One of my bi ggest problems is actually discoverability of articles. I have my five sites, and my link aggregators like Reddit. This is a bubble, and I miss a lot this way.
So I wanted to see if I could create something that would enable discoverability from Omnivore.
I had a few goals when creating Omnivore Discover.
Features
Automatic Categorisation
A while ago I worked a proof of concept for automatically adding user tags to an article. I ultimately still need to work on that further, but the basics for it worked well.
I wanted to take the learnings from this and use it to add automatic categorisation of stories.
I created a few topics, and added some descriptions to them. I generate an Embedding from this using OpenAIs embedding. These can be seen below.
When ingesting articles (see Ingesting Articles) we use their title and small description to create an Embedding. We can then use Cosine Similarity to identify which category this story should be a part of.
This is of course not 100% accurate, but it does a good enough job at categorising articles.
Social Features
Discord Integration.
I created Omnivore Discover, and added it to the Omnivore WebApp.
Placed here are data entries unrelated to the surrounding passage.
formula  functional  remark  conduction-band offset ΔEc (barrier for electrons) [eV]
interface between amorphous Zr₀.₉B₀.₁O₁.₉₅ and 4H-SiC  ML-r2SCAN with hybrid band edges  a learned potential made the glass; this method failed a lab check  0.41
interface between amorphous Ta₀.₇Si₀.₃O₂.₃₅ and Ge  ML-r2SCAN with hybrid band edges  a learned potential made the glass; this method failed a lab check  1.86
interface between amorphous ZrO₁.₄₅N₀.₃₆ and monolayer WS₂  ML-r2SCAN with hybrid band edges  a learned potential made the glass; this method failed a lab check  1.23
interface between amorphous Ga₀.₅Si₀.₅O₁.₅N₀.₁₇ and GaAs  ML-r2SCAN with hybrid band edges  a learned potential made the glass; this method failed a lab check  1.45
interface between amorphous Si₀.₆Er₀.₄O₁.₈ and GaN  ML-r2SCAN with hybrid band edges  a learned potential made the glass; this method failed a lab check; 4f levels left out  3.07
interface between amorphous Sc₀.₇B₀.₃O₀.₉₁N₀.₃₉ and 4H-SiC  ML-r2SCAN with hybrid band edges  a learned potential made the glass; this method failed a lab check  0.64
interface between amorphous MgO₀.₇₃N₀.₁₈ and SiGe  ML-r2SCAN with hybrid band edges  a learned potential made the glass; this method failed a lab check  0.93
interface between amorphous Si₀.₈Nb₀.₂O₂.₁ and Ge  ML-r2SCAN with hybrid band edges  a learned potential made the glass; this method failed a lab check  2.68
amorphous Zr0.5Si0.5O1.45N0.36 on Si  ML-r2SCAN with hybrid band edges  a learned potential made the glass; this method failed a lab check  1.32
interface between amorphous Zn₀.₈P₀.₂O₁.₇ and 4H-SiC  ML-r2SCAN with hybrid band edges  a learned potential made the glass; this method failed a lab check  -0.24
interface between amorphous Dy₀.₉Ga₀.₁O₁.₅ and 4H-SiC  ML-r2SCAN with hybrid band edges  a learned potential made the glass; this method failed a lab check; 4f levels left out  -0.21
interface between amorphous Sc₀.₉P₀.₁O₁.₆ and GaN  ML-r2SCAN with hybrid band edges  a learned potential made the glass; this method failed a lab check  2.15
interface between amorphous ZrO₂ and monolayer MoSe₂  ML-r2SCAN with hybrid band edges  a learned potential made the glass; this method failed a lab check  1.42
interface between amorphous Sm₂O₃ and GaAs  ML-r2SCAN with hybrid band edges  a learned potential made the glass; this method failed a lab check; 4f levels left out  1.56
interface between amorphous Pb₀.₇B₀.₃O₁.₈₅ and GaN  ML-r2SCAN with hybrid band edges  a learned potential made the glass; this method failed a lab check  0.48
amorphous La2Sr2O5 on GaN  ML-r2SCAN with hybrid band edges  a learned potential made the glass; this method failed a lab check  1.35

I wanted to also add some social features to this. We have a fantastic community within the Omnivore Discord. I have found a lot of interesting reads in the #recommendations channel.
I wanted to be able to take these recommendations, and expose them to the Omnivore Community.
We do this using a Discord Bot. In order to moderate these recommendations a moderator must add an emoji (🦥) to the story.
This then gets ingested in the same way as the other stories. Meaning that it is also categorised. It also gets added to the Community Picks tab.
Popularity
There is also a popularity feed. This provides a score based on recent saves, weighting more heavily for newer articles. This allows us to have a popular tab, which shows in order the most popular stories on Omnivore Right now according to the community
Ingesting Articles
I ensured that articles could come from multiple locations. This is why I chose an RXJS Poller.
This project also started from the automatic labelling project. So that too was an important part of the decision to enable ingestion from multiple plages. Including a PubSub queue.
I wanted one of the main sources of the articles to be RSS Feeds.
I did this because I thought that some of this functionality might, in the future, be extendable to other RSS Feeds.
I have chose 3 article sources for now, Wired, ArsTechnica, and The Atlantic.
Technologies
Below is a list of the technologies that were used to design this feature. This repository represents the RXJS side.
- RxJS
- Typescript
- Axios
- PGVector
- Discord Bot
- PubSub
Running
Creation of the PubSub Topic and Subscription is external to this app.